According to research by the UK's Fraud Prevention Service, which was conducted for National Identity Fraud Prevention Week, ID theft is costing the UK £1.2bn a year.

The CIFAS also said account takeover, which sees cybercriminals hijack a victim's account and steal all their money, is the most popular form of ID fraud.

Life assistance company CPP says account takeover is responsible for 40 percent of all of the UK's ID theft.

"These figures are worrying and show that identity fraud in all its guises continues to be a serious threat," said Michael Lynch of CPP.

"It's vital that people remain alert and regularly check their banks statements for suspicious activity. The fact that fraudsters are targeting existing accounts in increasing numbers is a consequence of tighter lending and switching their criminal activities to existing account holders where credit is readily available."

The research also revealed that nearly two thirds of consumers and a third of UK employees throw documents containing sensitive personal data straight into the bin, instead of shredding them first.

When it comes to UK businesses, nearly 75 percent of UK employees said they thought their company could do more to protect customers data, while 36 percent admitted they were unsure if their company had a policy on protecting sensitive data.
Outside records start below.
Relaxed structures: Ga2Al5N7

The amount of O in Ga2Al5N7 was varied, by putting it in place of one N atom (next to 5 Al and 1 Ga) in cells of 56, 28 and 14 atoms. In each cell the atoms and the lattice relaxed.

O substituting for N (next to 5 Al and 1 Ga) in Ga2Al5N7 (C2/m), 3.57% O, relaxed in r2SCAN:
56
Lattice="0.9192 4.0946 -6.4503 0.9192 -4.0946 -6.4503 -9.1846 0 0.001" pbc="T T T"
Ga 0.467 0 -12.452
N -4.073 0 -12.421
Al -2.274 0 -11.499
N -6.85 0 -11.424
Al -5.006 0 -10.631
N -0.482 0 -10.574
N -7.792 -2.027 -9.665
Al -3.216 -2.042 -9.676
N -3.226 0 -9.671
Al 1.31 0 -9.704
N -7.792 2.027 -9.665
Al -3.216 2.042 -9.676
Al -5.985 -2.104 -8.763
N -1.361 -2.044 -8.782
O -5.906 0 -8.842
Al -1.396 0 -8.767
N -1.361 2.044 -8.782
Al -5.985 2.104 -8.763
N -4.182 -2.023 -7.913
Al 0.445 -2.041 -7.855
N 0.446 0 -7.913
N -4.182 2.023 -7.913
Al 0.445 2.041 -7.855
Al -4.103 0 -7.833
N -6.927 -2.027 -6.955
N -6.927 2.027 -6.955
Ga -2.297 -2.051 -6.913
N -2.333 0 -6.931
Ga -2.297 2.051 -6.913
Ga -6.951 0 -6.814
Ga -5.037 -2.043 -5.993
N -0.401 -2.047 -5.961
N -5.003 0 -5.981
Ga -0.467 0 -5.98
Ga -5.037 2.043 -5.993
N -0.401 2.047 -5.961
Al -7.793 -2.061 -5.027
N -3.182 -2.044 -5
N -7.778 0 -4.974
Al -3.198 0 -5.037
N -3.182 2.044 -5
Al -7.793 2.061 -5.027
N -5.993 -2.059 -4.109
Al -1.371 -2.044 -4.137
Al -5.944 0 -4.131
N -1.386 0 -4.112
Al -1.371 2.044 -4.137
N -5.993 2.059 -4.109
N -4.138 0 -3.225
Al 0.447 0 -3.223
N -6.869 0 -2.335
Al -2.314 0 -2.315
N -0.492 0 -1.452
Al -5.061 0 -1.401
Ga -7.824 0 -0.458
N -3.272 0 -0.491

O substituting for N (next to 5 Al and 1 Ga) in Ga2Al5N7 (C2/m), 3.57% O, relaxed in PBEsol:
56
Lattice="0.9206 4.1015 -6.4579 0.9206 -4.1015 -6.4579 -9.1963 0 0.0013" pbc="T T T"
Ga 0.468 0 -12.465
N -4.08 0 -12.438
Al -2.275 0 -11.513
N -6.856 0 -11.44
Al -5.009 0 -10.645
N -0.482 0 -10.585
N -7.801 -2.03 -9.676
Al -3.219 -2.046 -9.687
N -3.23 0 -9.682
Al 1.316 0 -9.715
N -7.801 2.03 -9.676
Al -3.219 2.046 -9.687
O -5.919 0 -8.85
Al -5.995 -2.106 -8.772
N -1.364 -2.048 -8.792
Al -1.4 0 -8.775
N -1.364 2.048 -8.792
Al -5.995 2.106 -8.772
N -4.187 -2.026 -7.921
Al 0.443 -2.045 -7.863
N 0.45 0 -7.92
N -4.187 2.026 -7.921
Al 0.443 2.045 -7.863
Al -4.11 0 -7.841
N -6.936 -2.029 -6.962
N -6.936 2.029 -6.962
Ga -2.301 -2.054 -6.92
N -2.336 0 -6.938
Ga -2.301 2.054 -6.92
Ga -6.959 0 -6.823
N -0.401 -2.051 -5.968
Ga -5.042 -2.047 -6
N -5.013 0 -5.991
Ga -0.466 0 -5.987
Ga -5.042 2.047 -6
N -0.401 2.051 -5.968
Al -7.8 -2.063 -5.036
N -3.186 -2.048 -5.007
N -7.786 0 -4.98
Al -3.199 0 -5.044
N -3.186 2.048 -5.007
Al -7.8 2.063 -5.036
N -5.999 -2.063 -4.113
Al -1.369 -2.048 -4.143
Al -5.949 0 -4.137
N -1.387 0 -4.115
Al -1.369 2.048 -4.143
N -5.999 2.063 -4.113
N -4.144 0 -3.23
Al 0.449 0 -3.227
N -6.88 0 -2.336
Al -2.32 0 -2.316
N -0.49 0 -1.452
Al -5.071 0 -1.402
Ga -7.835 0 -0.457
N -3.277 0 -0.492

O substituting for N (next to 5 Al and 1 Ga) in Ga2Al5N7 (C2/m), 7.14% O, relaxed in r2SCAN:
28
Lattice="4.6078 2.0467 -0.0075 -4.607 6.1383 0.0064 -0.9321 -4.0935 6.504" pbc="T T T"
Ga 3.238 2.052 0.437
N -1.302 2.048 0.5
Ga -1.387 4.087 0.466
N -1.301 6.137 0.498
Al 0.474 2.028 1.447
Al 0.473 6.157 1.439
N 0.481 -0.003 1.508
N 0.484 4.094 1.494
Al 2.332 -0.002 2.279
Al -2.288 2.048 2.34
N 2.267 2.034 2.349
N -2.323 4.103 2.361
Al -0.543 -0.007 3.225
N -0.459 -2.028 3.268
N -0.458 2.026 3.271
Al -0.478 4.1 3.254
O 1.462 -0.002 4.054
N -3.204 2.047 4.134
Al 1.347 2.1 4.167
Al -3.245 4.039 4.17
N -1.444 -0.026 5.006
N -1.45 4.118 5.013
Al -1.362 -2.041 5.108
Al -1.401 2.037 5.091
N 0.421 -2.037 5.989
Ga -4.168 2.046 6.044
N 0.408 2.036 5.982
Ga 0.39 -0.002 6.146

O substituting for N (next to 5 Al and 1 Ga) in Ga2Al5N7 (C2/m), 7.14% O, relaxed in PBEsol:
28
Lattice="4.6137 2.0521 -0.0047 -4.6127 6.154 0.0026 -0.929 -4.1048 6.503" pbc="T T T"
Ga 3.242 2.056 0.441
N -1.311 2.054 0.49
Ga -1.387 4.099 0.465
N -1.305 6.153 0.492
Al 0.48 2.036 1.44
Al 0.48 6.169 1.434
N 0.49 -0.003 1.503
N 0.488 4.104 1.494
Al 2.343 -0.002 2.279
Al -2.285 2.053 2.335
N 2.273 2.038 2.354
N -2.325 4.114 2.364
Al -0.536 -0.006 3.224
N -0.46 -2.034 3.266
N -0.458 2.031 3.265
Al -0.475 4.108 3.253
O 1.456 -0.001 4.068
N -3.208 2.051 4.136
Al 1.35 2.105 4.168
Al -3.251 4.048 4.17
N -1.435 -0.025 5.007
N -1.445 4.128 5.014
Al -1.364 -2.047 5.109
Al -1.404 2.043 5.09
N 0.422 -2.038 5.99
Ga -4.171 2.05 6.043
N 0.411 2.035 5.981
Ga 0.395 -0.002 6.141

O substituting for N (next to 5 Al and 1 Ga) in Ga2Al5N7 (C2/m), 14.3% O, relaxed in r2SCAN:
14
Lattice="0 -4.0565 0 -4.706 2.0283 -0.0317 0.8967 0 -6.5851" pbc="T T T"
Ga -0.566 0 -6.183
N -0.35 -2.028 -6.043
Al -3.326 0 -5.092
N -3.271 -2.028 -5.028
Al -1.416 -2.028 -4.295
N -1.459 0 -4.215
N -4.215 0 -3.274
Al 0.329 0 -3.335
O -2.209 -2.028 -2.539
Al -2.396 0 -2.38
N -0.604 0 -1.563
Al -0.448 -2.028 -1.417
N -3.324 0 -0.585
Ga -3.41 -2.028 -0.37

O substituting for N (next to 5 Al and 1 Ga) in Ga2Al5N7 (C2/m), 14.3% O, relaxed in PBEsol:
14
Lattice="0 -4.0785 0 -4.6817 2.0393 -0.0215 0.9063 0 -6.5863" pbc="T T T"
Ga -0.515 0 -6.164
N -0.352 -2.039 -6.053
Al -3.284 0 -5.104
N -3.255 -2.039 -5.035
Al -1.386 -2.039 -4.287
N -1.45 0 -4.205
N -4.205 0 -3.271
Al 0.353 0 -3.323
O -2.238 -2.039 -2.534
Al -2.388 0 -2.375
N -0.594 0 -1.56
Al -0.445 -2.039 -1.407
N -3.31 0 -0.571
Ga -3.357 -2.039 -0.366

Only one in five consumers said they regularly check their credit card statements for unusual behaviour while less than half of Brits chase up expected mail which has not arrived.

"People are either naive or they continue to ignore the advice that could keep their identity, their finances and their reputation safe," said Tyron Hill, a spokesman for National Identity Fraud Prevention Week.

"Even simple steps, like thoroughly shredding any documents with your name and address on them, will help to minimise your exposure."